Communist l'Humanité's front page is a bit of a contradiction: "Problems on all fronts", reads the headline, a reference to the complaints in the background at yesterday's sun-drenched marches to mark International Labour Day. But the crowds of protestors look as happy as Laurence, enjoying the festive atmosphere and the good weather.

The extreme right National Front were out in force yesterday as well. Libé says the new party leader, Marine Le Pen, making her first Mayday address to the faithful at the foot of the statue of Jean d'Arc here in Paris, having first warned all local party committees not to send any delegates in army uniforms or with skinhead haircuts.

Le Monde looks at suspicions of censorship at the publicly-owned France Television network. The whole operation is run by a man appointed by the French president, Nicolas Sarkozy. Since his arrival, said appointee has sacked the organisation's head of news. And he has now killed off two weekly news magazines. The TV station says the decisions have nothing whatsoever to do with political censorship, and are simply a reflection of the decline of the audience for the two programmes.

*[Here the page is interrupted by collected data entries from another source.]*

Relaxed structures from a DFT study of interstitial H near the interface of amorphous Al2O3 on amorphous InGaZn4O7

They can include metastable forms and reference structures, such as a clean host or a free molecule. Learned potentials proposed many of the starting structures, and made any amorphous part.

A periodic cell (Al52Ga11HIn11O155Zn44, net moment 1 μB), relaxed in r2SCAN:
274
Lattice="11 0 0 0 11 0 0 0 25.5228" pbc="T T T"
Al 3.61 1.358 0.014
Zn 3.515 4.382 0.056
O 5.474 3.896 0.162
O 8.547 7.737 0.164
Zn 0.552 1.347 0.258
Al 10.67 4.569 0.343
Zn 5.071 8.628 0.402
Ga 6.623 0.489 0.52
Zn 2.186 7.021 0.454
Zn 10.488 7.888 0.48
O 6.986 9.717 0.574
In 7.543 5.793 0.707
O 3.187 8.87 0.788
Zn 8.593 2.294 1.448
O 2.966 5.598 1.425
O 5.985 7.188 1.422
O 3.914 1.879 1.67
O 10.399 1.546 1.835
O 6.839 1.361 2.118
O 7.721 3.968 2.072
O 10.842 4.458 2.127
O 0.868 7.591 2.086
In 7.733 8.44 2.135
In 5.662 3.19 2.297
Zn 4.442 6.503 2.397
O 8.658 6.572 2.542
Zn 1.341 5.665 2.611
Zn 2.355 8.912 2.67
Zn 10.721 10.888 2.828
O 9.535 9.344 2.965
O 1.668 10.698 2.957
Ga 3.037 0.961 3.05
Zn 0.32 2.768 3.182
O 4.849 4.872 3.344
In 8.927 4.806 3.649
Zn 10.502 7.687 3.555
O 3.787 7.907 3.621
O 6.947 9.58 3.663
O 2.153 2.439 3.801
O 4.401 10.977 3.791
Zn 6.319 0.609 3.851
O 5.456 2.49 4.41
O 1.938 5.468 4.467
Zn 5.239 8.976 4.45
Ga 8.649 10.011 4.622
O 10.183 3.355 4.713
In 3.407 3.842 4.72
O 10.286 0.159 4.804
Zn 5.732 5.769 4.845
O 0.946 8.396 4.839
O 9.948 6.323 5.029
Zn 2.611 7.29 5.094
O 7.557 5.024 5.283
Zn 1.003 10.333 5.313
O 7.669 0.443 5.355
O 6.362 7.407 5.571
Zn 4.336 0.612 5.657
In 0.362 4.82 5.778
O 8.929 8.658 5.845
Zn 9.446 1.6 5.902
Ga 8.138 6.87 5.92
O 4.667 4.675 6.117
O 2.488 0.294 6.154
In 6.465 3.259 6.189
O 5.025 9.79 6.217
In 10.78 7.962 6.608
O 1.879 3.599 6.667
O 3.298 7.725 6.839
Zn 6.643 10.812 6.91
Zn 1.551 1.677 7.015
O 5.431 1.479 7.057
O 8.222 2.481 7.146
Zn 5.392 8.159 7.241
Zn 2.947 9.64 7.339
O 0.604 6.188 7.447
O 0.832 9.549 7.404
O 10.741 1.499 7.59
O 8.742 6.869 7.745
Zn 4.706 5.134 7.995
O 6.27 4.044 8.236
Zn 2.378 6.819 8.238
O 6.768 9.617 8.42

Also censored, and not for political reasons either, are human attempts to establish contact with life-forms elsewhere in the universe. Since 2007, the Alien Telescope Array, based in California, has been analysing signals from deep space, hoping to find evidence that we are not the only inhabitants of everything that there is. The basic assumption, that anything out there would communicate in the same way that we do, with technological means at least similar to the one used by earthlings, is at least open to question, but that has not stopped the project from swallowing a total of 25 million dollars in just four years, with not a peep to report, not even an engaged tone or a request to leave a message.

But then, would hyper-intelligent amonia-breathing nitrogenous beings who live in temperatures of minus 2,000 degrees centigrade understand the question.

What is certain, is that the project needs at least 2.5 million dollars per year if it is to keep going. Microsoft financed the first four years, perhaps hoping to capture the software market to any intelligent populations discovered by the project.